Required work:
Do these statements agree with the text on password policy below? Answer each with yes or no and quote the deciding words exactly.
1. The final version of SP 800-63B Revision 4 came out in July 2025.
2. Complexity requirements are still recommended under the new standard.
3. A password that is the only authentication factor must have at least 12 characters.

TL;DR: The old password rules (change every 90 days, capital letter + number + special character) are outdated and actually make your business more vulnerable. The new NIST standard revolves around long password phrases without mandatory rotation, complemented by a password manager and multi-factor authentication. Under NIS2, an up-to-date password policy is also a legal requirement.
Your employees obediently change their passwords every three months. They neatly add a capital letter, a number and an exclamation point. And yet your accountant’s password is probably “Summer2026!” Recognizable? If so, your company is still working with password rules that have been considered obsolete since 2017. The science is clear: those rules pushed people toward predictable and therefore crackable behavior. This article tells you what a modern password policy looks like, why it frustrates your employees less and better protects your business, and how passkeys will eventually make the password obsolete.
Why the old password rules no longer work
For years, the same formula applied: a minimum of eight characters, at least one capital letter, one number and one special character, and mandatory changes every 90 days. In practice, that produced passwords like “Welcome01!” or “Company@2025.” Employees capitalize the first letter, replace an “a” with “@” or an “e” with “3,” and stick a number behind it. On the mandatory change, they simply increase the number. That pattern is trivially predictable to attackers with brute-force algorithms and word lists.
In July 2025, the National Institute of Standards and Technology (NIST) published the final version of SP 800-63B Revision 4, the international standard for authentication. The conclusions break radically with the old approach. Complexity requirements are no longer recommended because they lead to weaker behavior. Mandatory periodic rotation is abolished unless there is concrete evidence of compromise. Minimum length goes to 15 characters when a password is the only authentication factor. And every new password must be screened against databases of previously leaked login credentials.

Study material:
Within GGA-PBEsol, Na2CaNI [P4/mmm] (+3% uniaxial strain along [100]) (remark: doubtful: it includes the strain energy of another functional's geometry) is found to have an energy relative to the unstrained cell of 6.060 meV/atom. Within PET-MAD-S 1.6+D3(BJ) (machine-learned potential), ordered In$_{0.6}$Ga$_{0.4}$P$_{0.2}$As$_{0.8}$ [Imm2, #44] (shear strain of +6.75% between the [001] and [010] directions) is found to have an energy relative to the unstrained cell of 14.98 meV/atom and a shear stress of 2.857 GPa. Within GGA-PBE, Co$_2$MoTa [Cmmm, #65] (shear strain of +3.6% between the [001] and [100] directions) is found to have an energy relative to the unstrained cell of 1.348 meV/atom and a shear stress of 0.859 GPa. Within DFT-LDA, hexagonal diamond Si [P6$_3$/mmc, #194] (ε = +1% along [1$\bar{1}$00], all other strain components zero) is found to have an energy relative to the unstrained cell of 1.171 meV/atom and a uniaxial stress, positive in tension of 1.909 GPa. TaScO$_4$ [Pc, #7] ((010) in-plane biaxial strain of -1%) was studied in r²SCAN, where its energy relative to the unstrained cell equals 2.102 meV/atom and its mean in-plane stress, positive in tension equals -2.550 GPa. Within GFN1-xTB (tight binding), ordered InP$_{0.75}$As$_{0.25}$ [Cm, #8] ((010) in-plane biaxial strain of -0.5%) is found to have an energy relative to the unstrained cell of 0.433 meV/atom and a mean in-plane stress, positive in tension of -0.512 GPa. Within MEAM (force field), NiCoFe$_4$ [Amm2, #38] (shear strain of +1.5% between the [010] and [100] directions) is found to have an energy relative to the unstrained cell of 1.077 meV/atom and a shear stress of 1.978 GPa. Within GGA-PBE, ordered GeS$_{0.5}$Te$_{0.5}$ [Pm, #6] ((100) in-plane biaxial strain of +1.6%) (remark: doubtful) is found to have an energy relative to the unstrained cell of 1.815 meV/atom. Nb$_2$PbO$_6$ [R3, #146] (+1.5% biaxial strain in (0001), no Poisson relaxation) was studied in PET-OMAD-S (machine-learned potential), where its energy relative to the unstrained cell equals 3.664 meV/atom and its mean in-plane stress, positive in tension equals 2.766 GPa. ordered Cs$_{0.5}$K$_{0.5}$Br$_{0.5}$I$_{0.5}$ [P4mm, #99] ((100) in-plane biaxial strain of +1%) was studied in GGA-PBEsol, where its energy relative to the unstrained cell equals 0.334 meV/atom and its mean in-plane stress, positive in tension equals 0.131 GPa. Within GGA-PBEsol, ordered In$_{0.8}$Ga$_{0.2}$As$_{0.6}$Sb$_{0.4}$ [Cm, #8] (+1.6% biaxial strain in (010), no Poisson relaxation) is found to have an energy relative to the unstrained cell of 5.451 meV/atom and a mean in-plane stress, positive in tension of 1.831 GPa. Within GGA-PBEsol, InGaAs2 [Aem2] (-0.5% uniaxial strain along [001]) is found to have an energy relative to the unstrained cell of 0.128 meV/atom and a uniaxial stress, positive in tension of -0.254 GPa. Within GGA-PBE, SrPbTi2O6 [P4/mmm] (-1% biaxial strain in the (001) plane) is found to have an energy relative to the unstrained cell of 2.846 meV/atom and a mean in-plane stress, positive in tension of -3.463 GPa. Within GGA-PBEsol, Cd$_5$MgSe$_3$Te$_3$ [P3m1, #156] (ε = +1% along [0001], all other strain components zero) is found to have an energy relative to the unstrained cell of 0.519 meV/atom and a uniaxial stress, positive in tension of 0.715 GPa. Within rVV10, PbSi$_2$CGe$_2$ [P3m1, #156] ((0001) in-plane biaxial strain of -1.6%) (remark: doubtful) is found to have an energy relative to the unstrained cell of 4.567 meV/atom. SnGeSe2 [Pm] (+3.6% shear strain between [001] and [010]) was studied in DFT-LDA, where its energy relative to the unstrained cell equals 1.355 meV/atom and its shear stress equals 0.494 GPa. Within PBE+D3, 2H-GaP (+1.5% biaxial strain in (0001), no Poisson relaxation) is found to have an energy relative to the unstrained cell of 5.866 meV/atom and a mean in-plane stress, positive in tension of 2.896 GPa. Within GGA-PBEsol, Ru$_3$LaAs$_2$ [P6/mmm, #191] ((0001) in-plane biaxial strain of -1.6%) (remark: doubtful) is found to have an energy relative to the unstrained cell of 7.591 meV/atom. Within PET-OMAD-S (machine-learned potential), K2BiSbF12 [Cmmm] (-1.5% uniaxial strain along [100]) is found to have an energy relative to the unstrained cell of 0.231 meV/atom and a uniaxial stress, positive in tension of -0.270 GPa. β-Y$_2$Si$_2$O$_7$ (+0.5% [010] uniaxial strain) was studied in MACE-MPA-0 (machine-learned potential), where its energy relative to the unstrained cell equals 0.104 meV/atom and its uniaxial stress, positive in tension equals 0.497 GPa. Within r²SCAN, InScO$_3$ [R32, #155] (+2% biaxial strain in (0001), no Poisson relaxation) (remark: doubtful) is found to have an energy relative to the unstrained cell of 12.83 meV/atom. Within GGA-PBEsol, TiO$_2$ [P3$_2$21, #154] (+2.4% biaxial strain in (11$\bar{2}$0), no Poisson relaxation) is found to have an energy relative to the unstrained cell of 11.24 meV/atom and a mean in-plane stress, positive in tension of 4.019 GPa. Within GGA-PBEsol, Al$_3$PAsSb [Cm, #8] (+4.5% biaxial strain in (001), no Poisson relaxation) is found to have an energy relative to the unstrained cell of 44.22 meV/atom and a mean in-plane stress, positive in tension of 6.018 GPa. ordered Hf$_{0.25}$Ti$_{0.75}$Si [Pmmm, #47] (+1% biaxial strain in (010), no Poisson relaxation) was studied in GGA-PBEsol (remark: doubtful), where its energy relative to the unstrained cell equals 3.098 meV/atom. A freestanding sheet of Sc$_2$Ge$_2$Se$_5$ (+1% in-plane biaxial strain) was studied in PET-OMAD-S (machine-learned potential), where its energy relative to the unstrained cell equals 1.304 meV/atom and its mean in-plane stress, positive in tension equals 1.419 N/m. Au2AgIn2 [P3m1] (+1.5% biaxial strain in the (0001) plane) was studied in PBE+D3(BJ), where its energy relative to the unstrained cell equals 2.666 meV/atom and its mean in-plane stress, positive in tension equals 1.647 GPa. GeSiN$_2$O [Cm, #8] (-1.5% [010] uniaxial strain) was studied in CHGNet 0.3.0+D3(BJ) (machine-learned potential), where its energy relative to the unstrained cell equals 1.243 meV/atom and its uniaxial stress, positive in tension equals -2.210 GPa. Within GFN1-xTB (tight binding), ordered AlP$_{0.5}$As$_{0.5}$ [R3m, #160] (+1.5% [0001] uniaxial strain) is found to have an energy relative to the unstrained cell of 1.655 meV/atom and a uniaxial stress, positive in tension of 1.644 GPa. Within CHGNet 0.3.0 (machine-learned potential), Cu$_2$Ir [I4/mmm, #139] ((110) in-plane biaxial strain of -1%) is found to have an energy relative to the unstrained cell of 1.248 meV/atom and a mean in-plane stress, positive in tension of -1.579 GPa. Within GGA-PBEsol, ordered Ba$_{0.5}$Sr$_{0.5}$TiO$_3$ [P4/mmm, #123] ((001) in-plane biaxial strain of +3%) is found to have an energy relative to the unstrained cell of 22.46 meV/atom and a mean in-plane stress, positive in tension of 9.563 GPa. Within MACE-MPA-0 (machine-learned potential), ordered In$_{0.5}$Ga$_{0.5}$AlO$_3$ [R3, #146] (-3% biaxial strain in (10$\bar{1}$0), no Poisson relaxation) is found to have an energy relative to the unstrained cell of 27.27 meV/atom and a mean in-plane stress, positive in tension of -15.61 GPa. Within GGA-PBEsol, a freestanding sheet of CuSnO$_2$ (+3% in-plane uniaxial strain perpendicular to the shortest lattice vector) is found to have an energy relative to the unstrained cell of 3.139 meV/atom and a uniaxial stress, positive in tension of 1.198 N/m.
crystal, symmetry, case, method, remark, result, expt.
NaAgHgSiSeTe3, P1, -, PET-OMAD-S (machine-learned potential), -, formation enthalpy -0.25 eV per atom, -
KLaS2, R-3m, -3% uniaxial strain along [1-100], HSE06, -, calculated band gap 3.38 eV, "KLaS2 (R-3m): band gap 3.82 eV (doped, band edge in photoluminescence excitation)"
Sn2O, "P-3m1, trigonal", -, r2SCAN, without LO-TO splitting, highest-frequency Γ mode without LO–TO splitting 161 cm⁻¹, -
In2BNP2, "Cm, monoclinic", -, r2SCAN, -, minimum optical phonon frequency ω_min at the Γ point (imaginary modes negative) 77.97 cm⁻¹, -
2H-tungsten(IV) telluride, -, -, r2SCAN+rVV10, -, "minimum optical phonon frequency ω_min at the Γ point (imaginary modes negative) 21.37 cm⁻¹; average κ_L at 300 K 17.58 W/mK; κ_L (⊥ c, 300 K) 25.21 W/mK; lattice thermal conductivity in the c direction at 300 K 2.310 W/mK; average lattice thermal conductivity of the isotopically pure crystal at 300 K 18.12 W/mK", -
RuPtAl2, "P4/mmm, tetragonal", -, r2SCAN, -, DOS near E_F (about ±0.4 eV) 0.172 states/eV per atom; maximum zone-centre phonon frequency ω_max of the modelled cell 352.6 cm⁻¹; excess enthalpy over a mechanical mixture of Pm-3m RuAl and Pm-3m PtAl -161.8 meV atom⁻¹, -
Al2InB2As5, "Cm, monoclinic", -, PBEsol+D3(BJ), doubtful: the gap is so narrow that the bands may be inverted, hole effective mass m_h* harmonically averaged over directions 0.294 m_e, -
D022 TaNi3, -, -, LDA, -, DOS near E_F (about ±0.2 eV) 0.357 states/eV per atom; mean Fermi speed 4.555 10⁵ m/s, -
Hf3TiSe5Te3, "P3m1, trigonal", at 8 GPa, r2SCAN+rVV10, -, minimum optical phonon frequency ω_min at the Γ point (imaginary modes negative) 26.98 cm⁻¹, -
iron monoboride, "P-6m2, hexagonal", +2.25% (11-20) biaxial strain, MS-PBEl, -, V/N 8.3 Å3/atom, "unstrained FeB (Pnma): volume 8.23 Å³/atom (300 K, diffraction)"
CuBiW2O8, "P1, triclinic", -, HSE06, -, calculated E_g^dir 2.601 eV, "smallest direct gap 1.95 eV (powder, optical absorption)"
GaAl2N3, "P3m1, trigonal", -1% (0001) biaxial strain, r2SCAN, -, "minimum optical phonon frequency ω_min at the Γ point (imaginary modes negative) 149.5 cm⁻¹; average κ_L at 300 K 154.2 W/mK; κ_L (⊥ c, 300 K) 186.0 W/mK; lattice thermal conductivity in the c direction at 300 K 90.73 W/mK; average lattice thermal conductivity of the isotopically pure crystal at 300 K 163.8 W/mK", -
BiCuSeO, "P4/nmm, tetragonal", +1.5% (001) biaxial strain, HSE06, -, calculated E_g^dir 1.201 eV, -
ZrS2, P63mc, +1.2% uniaxial strain along [0001], HSE06+D3, -, "calculated E_g^dir 2.576 eV; energy difference ΔE with respect to the unstrained lattice 0.086 meV atom⁻¹; uniaxial stress (+ tensile, − compressive) 0.230 GPa", -
Rh4CuAl5, "P4/mmm, tetragonal", -, rev-vdW-DF2, -, DOS near E_F (about ±0.2 eV) 0.240 states/eV per atom, -
PbCd4Se5, Imm2, +5.4% shear strain between [100] and [010], PBEsol, without LO-TO splitting, highest-frequency Γ mode without LO–TO splitting 187 cm⁻¹, -
MoCu3, "P4/mmm, tetragonal", -, LDA, -, calculated band gap 0.00 eV, -
Al3InSnO8, "Cm, monoclinic", -, PBEsol, -, isotropic aggregate V_S 3.786 km/s; Θ_D (elastic) 555.5 K, -
HfAuCuAl, F-43m, -, MS0, -, formation enthalpy -0.54 eV per atom, -
Ti6Ga2C, "P4/mmm, tetragonal", uniaxial [001] strain of -2%, PBEsol, -, minimum optical phonon frequency ω_min at the Γ point (imaginary modes negative) 142.8 cm⁻¹, -
NaRa2O6Br, "Fm-3m, cubic", "-1.5% equibiaxial strain in (001), other strain components zero", PBEsol, -, calculated band gap 0.82 eV, -
RuAl2, Fddd, -, MACE-MPA-0 (machine-learned potential), -, V/N 13.8 Å3/atom, -
ScAl3Ga2N6, "P3m1, trigonal", -, TASK, -, calculated E_g^dir 4.164 eV, -
PbGe3O8, P2/m, -, PBEsol, -, hole effective mass m_h* harmonically averaged over directions 1.752 m_e; isotropic shear modulus μ (Hill approximation) 96.88 GPa; polycrystalline Young's modulus (Hill) 248.8 GPa; ν (Hill average) 0.284; polycrystalline P-wave velocity 6.644 km/s, -
β-molybdenum monoboride, "Cmcm, orthorhombic", +3.6% (100) biaxial strain, HSE06, -, minimum optical phonon frequency ω_min at the Γ point (imaginary modes negative) 179.5 cm⁻¹, -
Ta2Rh, I4/mcm, on the lattice of Ta2Co, PBEsol, -, resistivity ρ at 300 K 35.7 μΩ·cm, -
Ca2AgAu5Ga4, "Immm, orthorhombic", -, PET-MAD-S 1.6 (machine-learned potential), -, isotropic aggregate V_S 1.721 km/s; Θ_D (elastic) 214.1 K, -
Cs2RuCl6, Fm-3m, -, LDA, -, largest atomic spin magnetic moment 1.399 μ_B, -
ZrNi2Cu3, "P6/mmm, hexagonal", -, PET-OMat-S (machine-learned potential), -, isotropic shear modulus μ (Hill approximation) 62.31 GPa; polycrystalline Young's modulus (Hill) 164.0 GPa; C11 239.5 GPa; C12 114.1 GPa; C13 97.12 GPa; C33 243.1 GPa, -
Ga4NP2Bi, Pmm2, -, PBEsol, -, minimum optical phonon frequency ω_min at the Γ point (imaginary modes negative) 38.21 cm⁻¹, -
ZrCrAu8, "P4/m, tetragonal", in the ZrTiAu8 lattice, r2SCAN+rVV10, -, calculated band gap 0.00 eV, -
Cu2In, "C2/c, monoclinic", +1.2% (010) biaxial strain, r2SCAN, -, minimum optical phonon frequency ω_min at the Γ point (imaginary modes negative) 41.22 cm⁻¹, -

Written answer:
1. Yes: "In July 2025, the National Institute of Standards and Technology (NIST) published the final version of SP 800-63B Revision 4"
2. No: "Complexity requirements are no longer recommended"
3. No: "Minimum length goes to 15 characters when a password is the only authentication factor"